I wanted to hike up the other, dormant volcano, lookers left of the ski resort. I hiked up to the ridge and got a good idea of how I could get out there, but it was so late in the day that I didn’t attempt to make the volcano.
I’d try on my last day, now that I had a decent idea of the terrain and how to get out there.
As I skied back to the resort, on untracked rock hard snow, my feet began to hurt from all the hard chattering of my skis sliding on the snow.
On my last day, the sun was out, it was beautiful, there was a slight wind, and instead of warming like it was supposed to, it cooled off.
The snow stayed rock hard.
I decided to just give up and not even think of an attempt to hike off the mountain, and just to cruise groomers and enjoy my last day skiing in Chile.
I’ve been in the mountains long enough to understand weather windows. Sometimes you get lucky and the weather works out and you think that were you are has the best skiing in the world.
Sometimes your at the best place to ski in the world and it doesn’t snow all winter.
Sometimes it’s in between.
Basically, for my epic ski trip to Chile for my 40th birthday, the skiing was terrible.
Actually it wasn’t that bad, skiing is only terrible if you get hurt. What I should say is the ski conditions were not great.
But in it’s entirety, the trip was awesome.
I really enjoyed Chile. I’d like to spend some time there with a rental car so I could move around easily. I’d like to get to a vineyard and I’d like to get into the big crazy parts of the Andes and ski some cool shit.

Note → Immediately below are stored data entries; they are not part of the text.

[HSE06@PBE] AsAu2Na4Sb (Amm2), (100)-plane biaxial strain: +1.5%, cell clamped out of plane: calculated band gap = 0.76 eV
[LDA] N3Sc2Y (C2/m), uniaxial strain ε = +0.75% along [010]: longest distance from Sc to its first shell of neighbours = 2.292 Å, mean transverse strain = -0.151 %
[PBE+D3(BJ)] S3TeTi2 (P3m1): density = 4.418 g/cm³, mean distance to the nearest neighbour = 2.482 Å, lattice constant a = 3.365 Å, lattice constant c = 12.25 Å, mean distance from the Ti site to its 6 nearest neighbours = 2.520 Å
[r2SCAN] CdZnSSe (P3m1), +1.5% biaxial strain in the (0001) plane: lattice constant a = 4.120 Å, lattice constant c = 13.32 Å, density = 4.897 g/cm³, mean distance to the nearest neighbour = 2.465 Å, shortest distance from Zn to its first shell of neighbours = 2.332 Å, longest distance from Zn to its first shell of neighbours = 2.499 Å
[PET-MAD-S 1.6 (machine-learned potential)] Sc2InN3 (I4/mmm): energy of formation = -1.44 eV per atom
[PBE] GeN2OSi (P21): calculated band gap = 3.64 eV
[PBE] Cd5S4Se (Immm): density = 5.963 g/cm³, mean distance to the nearest neighbour = 2.743 Å, lattice constant a = 3.924 Å, lattice constant b = 5.559 Å, lattice constant c = 19.64 Å, mean distance from the Cd site to its 6 nearest neighbours = 2.778 Å
[RPBE] alpha-cobalt, starting from hexagonal close packing: density of states within about 0.2 eV of the Fermi level = 0.861 states/eV per atom, spin polarisation near the Fermi level = -65.84 %, largest spin moment on one atom = 1.631 μB [experiment: ordered moment 1.71 μB (powder, for Co)]
[PBE] AuAgSn2 (P-3m1): volume = 24.3 Å³ per atom
[PET-OMAD-S (machine-learned potential)] ZrTaSi2 (Pmmm): bulk modulus = 154 GPa
[r2SCAN] Cu2FeSe3 (P-6m2) (remark: not the ground state): density of states within about 0.4 eV of the Fermi level = 0.545 states/eV per atom, spin polarisation near the Fermi level = -53.97 %, largest spin moment on one atom = 3.134 μB
[r2SCAN] YSc2In2N5 (Cmcm): energy of formation = -1.21 eV per atom
[PBE] MnGeN2 (P3m1) (remark: not the ground state; doubtful): net moment = 0.60 μB per atom
[PBE] Ba2Cu3O7Sc (Pmmm) (remark: doubtful): density of states within about 0.4 eV of the Fermi level = 0.288 states/eV per atom
[LDA] NbO4V (I-4m2), -0.5% biaxial strain parallel to (100): calculated band gap = 0.00 eV
[RPBE] NaSSbTe (Pmm2), external pressure of 6 GPa: calculated band gap = 0.00 eV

Calculated properties

Crystal; Symmetry; System; Theory; Remark; Result
uzonite (As₄S₅); -; under 2 GPa; rVV10; without LO-TO splitting; highest optical phonon frequency at Γ 356 cm-1
Si₅C; P6̄m2; -2% [11̄00] uniaxial strain; MEAM (force field); -; wavenumber of the lowest-lying optical phonon at the Brillouin zone centre (negative if imaginary) 71.43 cm-1
LaPd₂Au₂Ag; Imm2; -; LDA; -; density of states within about 0.4 eV of the Fermi energy 0.261 states/eV per atom
MgCd₃S₄; P4̄3m; -; r²SCAN+D4; -; static ε_r 8.1
CaRhSi₅; P4/mmm; -; r2SCAN; -; cell volume per atom 16.7 A^3/atom
MgY₃S; Pm3̄m; -; LDA; -; wavenumber of the lowest-lying optical phonon at the Brillouin zone centre (negative if imaginary) 96.69 cm-1
YMn₂Ge₂; I4/mmm; -; HSE06; -; calculated energy gap 0.00 eV
Sr2ZnN2; C2/m; -; HSE06; -; calculated energy gap 1.13 eV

It was my first time off North America, first time in Chile, and first time in the Andes.
I got to do ski in the Andes in the summertime which I’ve dreamed about doing since I was a kid. It’s just another of the amazing things in life I’ve been able to experience that I never thought I would have the chance to.
For this I am forever grateful. And there is no way I could have pulled this epic trip off without a ton of help from my family and friends.
And this all just reinforces my believe that I am the luckiest guy in the world.